I think we should always trigger a minor collection here, there are conditions where a minor collection won't be hit on next gc poll

gasche · 2021-04-09T17:00:49Z

runtime/domain.c

+    /* setting young_limit and young_ptr to minor_heaps_base
+       to trigger minor_heaps reallocation on GC poll */
+    domain_state->young_start = (char*)caml_global_minor_heap_start;
+    domain_state->young_end = (char*)caml_global_minor_heap_start;


the minor_heaps_base naming in the comment is now out of date

ctk21 · 2021-04-14T12:13:20Z

runtime/caml/minor_gc.h

-CAMLextern void caml_minor_collection (void);
+CAMLextern asize_t global_minor_heap_wsz_per_domain;

-#ifdef CAML_INTERNALS


Is the removal of this CAML_INTERNALS guard intentional?
Aren't some of these functions meant to be guarded to not be visible elsewhere.
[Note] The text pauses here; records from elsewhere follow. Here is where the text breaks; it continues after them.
Sr2P6O17 (P21): theory against experiment

Volume. Measurements give 12.90 Å³/atom (diffraction). Calculations give 13.3 Å³/atom with r2SCAN meta-GGA.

Th5Sn4 (P63/mcm): calculated and measured properties

### Volume
| source | value | notes |
|---|---|---|
| measured | 28.83 Å³/atom | diffraction |
| r2SCAN | 29.92 Å³/atom | calculated |
| PBE | 29.86 Å³/atom | calculated |
| r2SCAN+rVV10 | 29.52 Å³/atom | calculated |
Benchmark for Nb9Mn2Ge8 (Pnma)

Volume: calculated: DFT (r2SCAN) 16.41 Å³/atom | experiment: 16.22 Å³/atom (diffraction)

BaS2 (C2/c): theory against experiment

### Volume
| source | value | notes |
|---|---|---|
| PBE+D3 | 29.43 Å³/atom | calculated |
| HSEsol | 28.54 Å³/atom | calculated |
| DFT (PBE) | 29.96 Å³/atom | calculated |
| DFT (r2SCAN) | 29.8 Å³/atom | calculated |
| DFT (LDA) | 27.5 Å³/atom | calculated |
| WC | 28.57 Å³/atom | calculated |
| AM05 | 28.84 Å³/atom | calculated |
| DFT (PBEsol) | 28.24 Å³/atom | calculated |
| PET-OMAD-S+D3(BJ) (machine-learned potential) | 27.22 Å³/atom | calculated |
| MACE-MPA-0 (machine-learned potential) | 30.66 Å³/atom | calculated |
| hybrid DFT (HSE06) | 29.71 Å³/atom | calculated |
| r²SCAN+D4 | 29.41 Å³/atom | calculated |
| PET-OMAD-S (machine-learned potential) | 28.44 Å³/atom | calculated |
| rev-vdW-DF2 | 29.01 Å³/atom | calculated |
| experiment | 29.04 Å³/atom | diffraction |

### Density
| source | value | notes |
|---|---|---|
| hybrid DFT (HSE06) | 3.75 g/cm³ | calculated |
| r²SCANh | 3.75 g/cm³ | calculated |
| DFT (LDA) | 4.085 g/cm³ | calculated |
| r²SCAN+rVV10 | 3.82 g/cm³ | calculated |
| rev-vdW-DF2 | 3.84 g/cm³ | calculated |
| DFT (PBE) | 3.72 g/cm³ | calculated |
| DFT (PBEsol) | 3.948 g/cm³ | calculated |
| DFT (r2SCAN) | 3.74 g/cm³ | calculated |
| HSEsol | 3.9 g/cm³ | calculated |
| experiment | 3.84 g/cm³ | YbS2 type, single crystal, X-ray density, X-ray diffraction |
(ClF2)(BF4) (P21/c): theory against experiment

### Volume
| source | value | notes |
|---|---|---|
| r2SCAN+rVV10 | 12.89 Å³/atom | calculated |
| lab | 13.72 Å³/atom | diffraction |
Sr3CdIrO6 (R-3c): theory against experiment

### Lattice constant a
| source | value | notes |
|---|---|---|
| DFT (LDA) | 9.409 Å | calculated |
| expt. | 9.657 Å | powder |

### Lattice constant c
| source | value | notes |
|---|---|---|
| DFT (LDA) | 11.58 Å | calculated |
| expt. | 11.604 Å | powder |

ctk21 · 2021-04-14T12:32:10Z

runtime/domain.c

-      goto reallocate_minor_heap_failure;
+    /* setting young_limit and young_ptr to minor_heaps_base
+       to trigger minor_heaps reallocation on GC poll */
+    domain_state->young_start = (char*)caml_global_minor_heap_start;


This function create_domain can execute in parallel with STW segments but the domain is not yet part of the STW. It will be brittle to read caml_global_minor_heap_start multiple times should we ever change how that variable is assigned.
Is there any reason to read this variable at all? Can't we just set all the young_* values to a suitable null value and trigger the collection we need when the values are used?
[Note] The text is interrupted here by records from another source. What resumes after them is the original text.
How well do first-principles methods describe NaAs4O6Br (Pnma)?

Volume: calculated: r2SCAN+rVV10 16.29 Å³/atom | measured: 16.65 Å³/atom (diffraction)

Benchmark for C2H2AgN7O4 (P212121)

Volume: measured: 11.46 Å³/atom (173 K, diffraction) | calculated: r²SCAN+rVV10 10.99 Å³/atom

KIrO3 (Pn-3): theory against experiment

Density. Measurements give 6.5 g/cm³ (KSbO3 type). Calculations give 6.58 g/cm³ with r2SCAN.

Comparing methods with experiment: volume

rhombohedral Dy2Zn17: calculated: r2SCAN 15.38 Å³/atom | measured: 16.04 Å³/atom (diffraction)
C3H7O2N (P-1): calculated: LDA 8.026 Å³/atom; PET-OMAD-S+D3(BJ) (machine-learned potential) 8.802 Å³/atom; rVV10 8.915 Å³/atom | measured: 9.91 Å³/atom (diffraction)
bischofite (MgCl2·6H2O): calculated: r2SCAN+rVV10 9.61 Å³/atom; r2SCAN+D3 9.65 Å³/atom | measured: 10.11 Å³/atom (diffraction)
BaCu2S2 (Pnma): calculated: HSE06 19.55 Å³/atom; PBE 19.55 Å³/atom; PBEsol 18.42 Å³/atom | measured: 19.67 Å³/atom (diffraction); 19.51 Å³/atom (diffraction)
C4H2CsN3O4 (P21/c): calculated: r2SCAN+rVV10 12.1 Å³/atom | measured: 12.92 Å³/atom (298 K, diffraction)
C6H11BrO2 (P21/c): calculated: r2SCAN+rVV10 9.11 Å³/atom | measured: 9.80 Å³/atom (200 K, diffraction)
Yb2Cu4As3 (P-62m): calculated: r2SCAN 16.85 Å³/atom | measured: 17.08 Å³/atom (diffraction)
β-quartz SiO2: calculated: PBE 14.02 Å³/atom; r2SCAN 13.65 Å³/atom; PBEsol 13.83 Å³/atom | measured: 13.23 Å³/atom (diffraction)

Benchmark for La4Ti3O12 (R-3)

### Volume
| source | value | notes |
|---|---|---|
| r2SCANh | 12.24 Å³/atom | calculated |
| PET-MAD-S 1.6+D3(BJ) (machine-learned potential) | 12.13 Å³/atom | calculated |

ctk21 · 2021-04-14T12:36:16Z

runtime/domain.c

+
+    young_limit = atomic_load_acq((atomic_uintnat*)&domain_state->young_limit);
+    if( young_limit != INTERRUPT_MAGIC ) {
+      atomic_compare_exchange_strong((atomic_uintnat*)&domain_state->young_limit, &young_limit, caml_global_minor_heap_start);


I think this snippet to update the young_limit should use caml_update_young_limit

ctk21 · 2021-04-14T12:46:26Z

runtime/domain.c

+    // Check if our minor heap is full. If it is then we need to try to grab a
+    // new one from the global minor heap.
+    if( domain_minor_heap_full && !need_minor_gc ) {
+      uintnat global_ptr =


Is there a reason why we need to do this check with the global_ptr? We have to deal with that case inside caml_replenish_minor_heap already.

I didn't understand why the body of this if block wasn't just:

/* try to get a new minor heap */ if(!caml_replenish_minor_heap()) { need_minor_gc = 1; }

Good catch, this case can be simplified indeed.
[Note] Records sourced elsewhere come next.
LaI3 (Cmcm): theory against experiment

Formation energy. Measurements give -666.93 kJ/mol, or -1.7281 eV/atom (formation enthalpy, 298 K), -700.9 kJ/mol, or -1.816 eV/atom (formation enthalpy, PuBr3 type) and -668.9 kJ/mol, or -1.733 eV/atom (formation enthalpy, 298 K). Calculations give -1.89 eV/atom with SevenNet-l3i5+D3(BJ) (machine-learned potential), -1.943 eV/atom with rev-vdW-DF2, -1.92 eV/atom with vdW-DF3-opt2, -1.773 eV/atom with r2SCAN+rVV10, -2.135 eV/atom with HSE06+D3(BJ), -1.764 eV/atom with HSE06+D3, -1.936 eV/atom with MACE-MPA-0+D3(BJ) (machine-learned potential), -2.047 eV/atom with r2SCAN+D4, -1.96 eV/atom with optB86b-vdW, -1.778 eV/atom with r2SCAN, -2.06 eV/atom with r2SCAN+D3(BJ), -1.542 eV/atom with PBEsol and -1.945 eV/atom with rVV10.

Density. Experiment gives 5.63 g/cm³ and 5.6 g/cm³ (orthorhombic, 298 K). Calculations give 5.39 g/cm³ with r2SCAN+D4, 5.61 g/cm³ with PBEsol, 5.89 g/cm³ with HSE06+D3, 5.469 g/cm³ with r2SCAN+D3(BJ), 5.52 g/cm³ with r2SCAN+rVV10 and 5.2 g/cm³ with r2SCAN.

Cohesive energy. Measurements give 3.67 eV per atom (heats of formation). Calculations give 3.7 eV/atom with r2SCAN and 3.92 eV/atom with r2SCAN+rVV10.

Band gap. In the lab it is 3.3 eV. Calculations give 1.75 eV with LDA, 2.26 eV with r2SCAN+D4, 1.72 eV with rVV10, 1.76 eV with rev-vdW-DF2, 2.42 eV with HSE06+D3, 1.79 eV with optB86b-vdW, 1.79 eV with vdW-DF3-opt2, 2.65 eV with HSE06, 2.89 eV with TASK, 2.16 eV with r2SCAN+rVV10, 2.36 eV with r2SCAN, 3.20 eV with DD-RSH-CAM, 3.03 eV with DD-r2SCANH with spin-orbit coupling and 1.77 eV with PBEsol.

chlorosodalite (Na4Al3Si3O12Cl): calculated and measured properties

Volume: calculated: r²SCAN+rVV10 14.99 Å³/atom; r²SCAN 15.16 Å³/atom | expt.: 15.23 Å³/atom (diffraction)
Static dielectric constant: calculated: r²SCAN 4.8; r²SCAN+rVV10 4.8 | expt.: 6.8 (sodalite)
Bulk modulus: calculated: r²SCAN+rVV10 61 GPa; r²SCAN 59.1 GPa | expt.: 52 GPa (sodalite); 49 GPa (sodalite)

Ce2Ni5Zn2 (R-3m): theory against experiment

### Volume
| source | value | notes |
|---|---|---|
| DFT-r2SCAN | 14.86 Å³/atom | calculated |
| DFT-PBE | 15.26 Å³/atom | calculated |
| measured | 14.42 Å³/atom | 293 K, diffraction |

ctk21 · 2021-04-14T12:49:51Z

runtime/domain.c

 static void caml_poll_gc_work()
 {
  CAMLalloc_point_here;
+  { // No GC in this block


I didn't understand this comment, as there is a call to caml_empty_minor_heaps_once inside the block!

I'm unsure as well, I think it is only meant for the first part of this function? (and a Gc should only be triggered after this preambule, through the need_minor_gc flag?) @sadiqj

I've read that comment a few times and I don't understand what it means. Suggest we get rid of it.

ctk21 · 2021-04-14T12:54:03Z

runtime/minor_gc.c

+  uintnat cached_global_minor_heap_ptr;
+  uintnat new_alloc_ptr;
+
+  uintnat minor_buffer_wsize = global_minor_heap_wsz_per_domain >> 3;


I had a concern here that a user might somehow set the minor heap size small and then we would have a minor heap that couldn't hold even the smallest allocation. Do we need a guard here or in the initialization of global_minor_heap_wsz_per_domain?

ctk21 · 2021-04-14T13:06:47Z

runtime/minor_gc.c

+  caml_update_young_limit(cached_global_minor_heap_ptr);
+
+  domain_state->young_start = (char*)cached_global_minor_heap_ptr;
+  domain_state->young_end = (char*)(cached_global_minor_heap_ptr + minor_buffer_bsize);


Is this minor_buffer_bsize really correct?
Aren't there code paths here where the requested_buffer_size is not equivalent to minor_buffer_bsize?

ctk21 · 2021-04-14T13:13:49Z

runtime/minor_gc.c

               domain->state->id,
-               100.0 * (double)st.live_bytes / (double)minor_allocated_bytes,
-               (unsigned)(minor_allocated_bytes + 512)/1024, rewrite_successes, rewrite_failures);
+               100.0 * (double)st.live_bytes / (double)(domain_state->stat_minor_words),


I don't understand this change from minor_allocated_bytes to stat_minor_words.
The change makes the fraction in units bytes/words, rather than dimensionless; i.e. wouldn't we need to alter st.live_bytes to be live words.
The second change probably needs us to alter KB live to K words live.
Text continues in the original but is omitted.